It’s official. 20th Century Fox is heading to the house of mouse.
The Walt Disney Company has officially closed its $71.3 billion acquisition of large parts of 21st Century Fox. The deal allows for Disney to enhance its already massive global reach and content portfolio ahead of the planned launch of its own streaming service, Disney+.
With the historic deal finally coming to a close, Disney, led by chairman and CEO Bob Iger, is acquiring the Fox film and TV studio, the FX networks, National Geographic, Indian TV giant Star India and Fox’s 30 percent stake in streaming service Hulu to its portfolio. Disney now holds majority ownership of Hulu at 60% (with Comcast owning 30 percent, and AT&T’s Warner Media at 10 percent).
Disney announced $2 billion in cost savings from the Fox acquisition, with industry insiders expecting between 4,000-10,000 layoffs. Fox’s Rupert Murdoch came out today and said that “generous severance packages,” will be offered to those losing their jobs.
Disney said in a regulatory filing from 2017 that the Fox assets are estimated to add about $19.3 billion in annual revenue and $1.6 billion in net income.

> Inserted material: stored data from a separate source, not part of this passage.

Calculated results with some random noise added

Calculations on a Ca atom occupying a Hf lattice site next to a Nb atom occupying a Hf lattice site in monoclinic HfO2 with approximate HSE06 hybrid DFT yield an E_b (Ca(Hf)²⁻ + Nb(Hf)⁰ → (Ca(Hf)-Nb(Hf))²⁻, positive means attraction) of -0.3 eV.

With approximate HSE06 hybrid DFT, we obtain for a C atom occupying an O lattice site next to a La atom occupying an Al lattice site in corundum (Al2O3) (remark: C_O–La_Al(+4) may not be converged; the host may rearrange around C_O–La_Al(+4); C_O(+4) may not be converged) an E_b (C(O)⁴⁺ + La(Al)⁰ → (C(O)-La(Al))⁴⁺, positive means attraction) of 2.06 eV.

Calculations on a Ca atom occupying a Ga lattice site next to a F atom occupying a N lattice site in wurtzite GaN with approximate HSE06 hybrid DFT yield an E_b (Ca(Ga)⁻ + F(N)⁰ → (Ca(Ga)-F(N))⁻, positive means attraction) of 1.03 eV.

With approximate HSE06 hybrid DFT, we obtain for As on Si's site next to Zn on Si's site in diamond cubic Si [Fd-3m] an E_b (As(Si)⁺ + Zn(Si)⁰ → (As(Si)-Zn(Si))⁺, positive means attraction) of 0.39 eV.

Source of all values: a machine-learned model estimating the named method's output, not calculations or measurements. Some random noise has been added.

Property: bulk-to-interface segregation energy; system: an extra Na atom between lattice sites at the junction of Ca and Si(100) (remark: an idealized interface); surrogate r²SCAN value: -0.9 eV.
The predicted work of separation (relaxed separated slabs minus the joined interface, per unit area, with the impurity on its preferred side) for Au(111) on SnO₂(110) with 3.5 atoms/nm² of F trapped beneath the film (remark: not checked against measurements), using surrogate r²SCAN, is 1.1 J/m^2.
Evaluating the relaxed work of separation (cost per unit area of detaching the film, with the impurity on the more favourable face) for the Pb(111)/Sr-terminated SrVO₃(001) boundary decorated with 10.3 B atoms per square nanometre (remark: this method has passed no lab check, and failed one on pairs that react) with surrogate r2SCAN+rVV10 gives about 1.02 J/m^2.
Question: For the Nb_{Si}-Pd_{i} complex in silicon-I, what is the binding energy (positive if they attract) (between neutral defects) in surrogate HSE06? Answer: about 1.5 eV.
Within surrogate r²SCAN, the segregation energy (dopant energy at the best interface site minus that inside the semiconductor) for the Ag_i defect at the La/Si(111) interface (remark: an idealized interface) comes to -2.96 eV.
Question: For nickel substituting for silicon paired with an iron interstitial defect in zinc blende Si0.5Ge0.5 (alloy in an ordered configuration), what is the binding energy of the complex for neutral defects (positive = bound) in surrogate HSE06? Answer: 1.51 eV.
With the surrogate r²SCAN functional, the segregation energy per atom (most stable interface position minus a position inside the semiconductor) for B on the Ge sublattice at the interface between ScPt₃ and Ge(100) (remark: an idealized interface) works out to 0.2 eV.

Under the agreement, Disney is required to sell the 22 regional sports networks in the U.S. and its sports networks in Brazil and Mexico as part of regulatory approvals in said markets. Europe approved the deal on the condition that the company agreed to sell its stakes in networks such as Lifetime and History.
The history of the deal dates back to 2017, where Disney and Fox initially reached an agreement of a $52.4 billion sale. Comcast then made a surprise bid for the assets, valued a $65.0 billion before Disney shot back with a sweetened $71.3 billion offer that led Comcast to end its pursuit of Fox.
For comic book fans, the deal means that Disney will have ownership of Fox’s Marvel characters, such as the X-Men and Fantastic Four character libraries.
According to The Hollywood Reporter, investors on Wall Street are looking to an April 11 Disney investor day to get more insight into the Disney+ plans and how they will impact financials:
“We don’t expect to learn much specific on April 11 either,” Bernstein analyst Todd Juenger said in a recent report. “Our best hope is for a) launch retail price of Disney+ in the U.S.; and b) some indication of magnitude of investment. Our stretch wish is some indication of cadence of international roll-out.”